**PROMPT**
According to the model description on Entropy-based Attention Regularization below, on which dataset was the model fine-tuned?

**PAGE EXTRACT**

"""

Entropy-based Attention Regularization 👂

This is an English BERT fine-tuned with Entropy-based Attention Regularization to reduce lexical overfitting to specific words on the task of Misogyny Identification. Use this model if you want a debiased alternative to a BERT classifier.

Please refer to the paper to know all the training details.

Dataset

The model was fine-tuned on the Automatic Misogyny Identification dataset.

Model

This model is the fine-tuned version of the bert-base-uncased model. We trained a total of three versions for Italian and English.

"""

**DATA EXCERPT**
"""

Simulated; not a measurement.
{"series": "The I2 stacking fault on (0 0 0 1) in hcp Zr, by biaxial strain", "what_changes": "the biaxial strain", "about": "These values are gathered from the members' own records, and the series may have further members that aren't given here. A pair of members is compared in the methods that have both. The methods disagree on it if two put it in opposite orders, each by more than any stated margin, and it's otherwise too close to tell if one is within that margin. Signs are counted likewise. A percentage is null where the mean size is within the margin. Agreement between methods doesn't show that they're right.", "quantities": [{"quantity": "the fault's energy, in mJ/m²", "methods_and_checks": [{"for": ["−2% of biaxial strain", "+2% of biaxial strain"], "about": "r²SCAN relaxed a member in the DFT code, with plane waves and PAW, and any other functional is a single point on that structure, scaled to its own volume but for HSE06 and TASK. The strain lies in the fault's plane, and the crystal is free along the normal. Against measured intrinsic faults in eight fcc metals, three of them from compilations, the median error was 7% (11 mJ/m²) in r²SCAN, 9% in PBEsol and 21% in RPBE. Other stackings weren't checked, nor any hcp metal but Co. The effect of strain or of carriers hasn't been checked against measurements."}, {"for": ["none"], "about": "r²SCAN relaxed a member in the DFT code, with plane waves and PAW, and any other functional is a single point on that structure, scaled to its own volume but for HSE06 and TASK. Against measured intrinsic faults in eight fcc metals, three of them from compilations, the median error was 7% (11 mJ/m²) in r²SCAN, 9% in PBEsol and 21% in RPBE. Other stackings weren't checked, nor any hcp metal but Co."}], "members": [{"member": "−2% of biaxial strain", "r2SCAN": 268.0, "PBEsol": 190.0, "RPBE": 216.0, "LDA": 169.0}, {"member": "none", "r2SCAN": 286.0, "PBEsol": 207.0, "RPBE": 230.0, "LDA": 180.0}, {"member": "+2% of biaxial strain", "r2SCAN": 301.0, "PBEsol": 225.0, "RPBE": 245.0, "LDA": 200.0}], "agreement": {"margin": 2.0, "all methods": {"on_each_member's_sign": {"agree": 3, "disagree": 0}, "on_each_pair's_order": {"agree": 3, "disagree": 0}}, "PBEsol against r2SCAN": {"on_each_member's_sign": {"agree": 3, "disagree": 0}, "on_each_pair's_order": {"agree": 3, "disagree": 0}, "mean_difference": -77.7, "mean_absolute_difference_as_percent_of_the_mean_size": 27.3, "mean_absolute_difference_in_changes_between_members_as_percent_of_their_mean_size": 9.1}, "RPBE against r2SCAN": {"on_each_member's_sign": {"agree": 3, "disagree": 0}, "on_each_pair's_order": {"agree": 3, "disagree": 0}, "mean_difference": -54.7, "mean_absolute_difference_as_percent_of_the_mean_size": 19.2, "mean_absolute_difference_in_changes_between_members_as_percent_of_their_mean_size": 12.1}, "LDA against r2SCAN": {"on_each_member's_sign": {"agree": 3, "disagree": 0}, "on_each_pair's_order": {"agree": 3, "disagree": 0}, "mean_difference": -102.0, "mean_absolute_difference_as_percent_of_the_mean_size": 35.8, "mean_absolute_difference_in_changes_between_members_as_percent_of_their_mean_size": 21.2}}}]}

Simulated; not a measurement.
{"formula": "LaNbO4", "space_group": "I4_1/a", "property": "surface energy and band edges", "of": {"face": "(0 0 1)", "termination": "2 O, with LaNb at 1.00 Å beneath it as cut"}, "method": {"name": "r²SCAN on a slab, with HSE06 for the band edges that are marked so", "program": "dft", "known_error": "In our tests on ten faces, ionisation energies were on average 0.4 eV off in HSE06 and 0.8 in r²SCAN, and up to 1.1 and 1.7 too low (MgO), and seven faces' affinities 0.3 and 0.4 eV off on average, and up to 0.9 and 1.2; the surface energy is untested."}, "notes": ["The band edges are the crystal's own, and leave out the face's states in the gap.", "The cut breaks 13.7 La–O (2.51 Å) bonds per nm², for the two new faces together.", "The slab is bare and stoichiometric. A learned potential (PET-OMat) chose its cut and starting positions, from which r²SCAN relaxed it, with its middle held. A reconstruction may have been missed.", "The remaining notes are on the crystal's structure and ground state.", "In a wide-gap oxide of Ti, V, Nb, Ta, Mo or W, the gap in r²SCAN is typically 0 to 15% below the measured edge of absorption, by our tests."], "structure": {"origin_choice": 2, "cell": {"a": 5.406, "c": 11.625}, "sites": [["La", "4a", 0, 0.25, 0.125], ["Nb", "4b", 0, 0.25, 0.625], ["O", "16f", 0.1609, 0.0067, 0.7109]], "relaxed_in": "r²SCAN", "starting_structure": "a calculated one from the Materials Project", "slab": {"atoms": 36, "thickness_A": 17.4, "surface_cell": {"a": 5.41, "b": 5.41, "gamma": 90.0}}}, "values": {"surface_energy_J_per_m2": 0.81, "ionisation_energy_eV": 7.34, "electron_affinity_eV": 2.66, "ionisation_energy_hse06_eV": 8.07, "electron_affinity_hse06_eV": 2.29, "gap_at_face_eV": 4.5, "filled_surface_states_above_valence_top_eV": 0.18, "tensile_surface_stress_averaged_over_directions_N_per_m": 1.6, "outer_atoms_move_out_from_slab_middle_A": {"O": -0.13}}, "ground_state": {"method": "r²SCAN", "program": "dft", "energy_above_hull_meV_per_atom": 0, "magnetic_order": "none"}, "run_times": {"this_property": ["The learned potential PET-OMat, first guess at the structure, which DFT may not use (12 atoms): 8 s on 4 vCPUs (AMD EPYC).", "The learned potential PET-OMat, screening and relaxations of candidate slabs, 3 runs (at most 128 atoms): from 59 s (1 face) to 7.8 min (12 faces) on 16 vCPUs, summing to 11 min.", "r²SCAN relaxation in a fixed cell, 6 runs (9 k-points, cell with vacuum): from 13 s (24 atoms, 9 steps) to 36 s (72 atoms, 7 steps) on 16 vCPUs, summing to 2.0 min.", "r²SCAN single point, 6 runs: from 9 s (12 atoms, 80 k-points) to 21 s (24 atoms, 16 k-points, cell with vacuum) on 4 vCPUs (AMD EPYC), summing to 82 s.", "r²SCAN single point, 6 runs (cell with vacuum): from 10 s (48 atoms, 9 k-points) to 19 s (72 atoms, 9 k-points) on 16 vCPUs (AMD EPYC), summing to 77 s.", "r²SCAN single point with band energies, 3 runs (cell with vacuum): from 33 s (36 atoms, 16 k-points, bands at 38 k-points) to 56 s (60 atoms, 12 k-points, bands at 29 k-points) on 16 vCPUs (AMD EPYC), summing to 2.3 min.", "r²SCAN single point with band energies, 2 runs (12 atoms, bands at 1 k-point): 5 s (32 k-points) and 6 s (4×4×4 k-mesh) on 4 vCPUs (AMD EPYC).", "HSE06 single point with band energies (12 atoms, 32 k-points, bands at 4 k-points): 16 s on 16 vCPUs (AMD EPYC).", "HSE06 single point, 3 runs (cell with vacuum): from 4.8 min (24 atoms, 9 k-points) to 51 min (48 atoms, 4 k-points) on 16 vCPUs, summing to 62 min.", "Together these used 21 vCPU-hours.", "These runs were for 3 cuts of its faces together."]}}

"""

**TASK OUTPUT**
The Automatic Misogyny Identification dataset.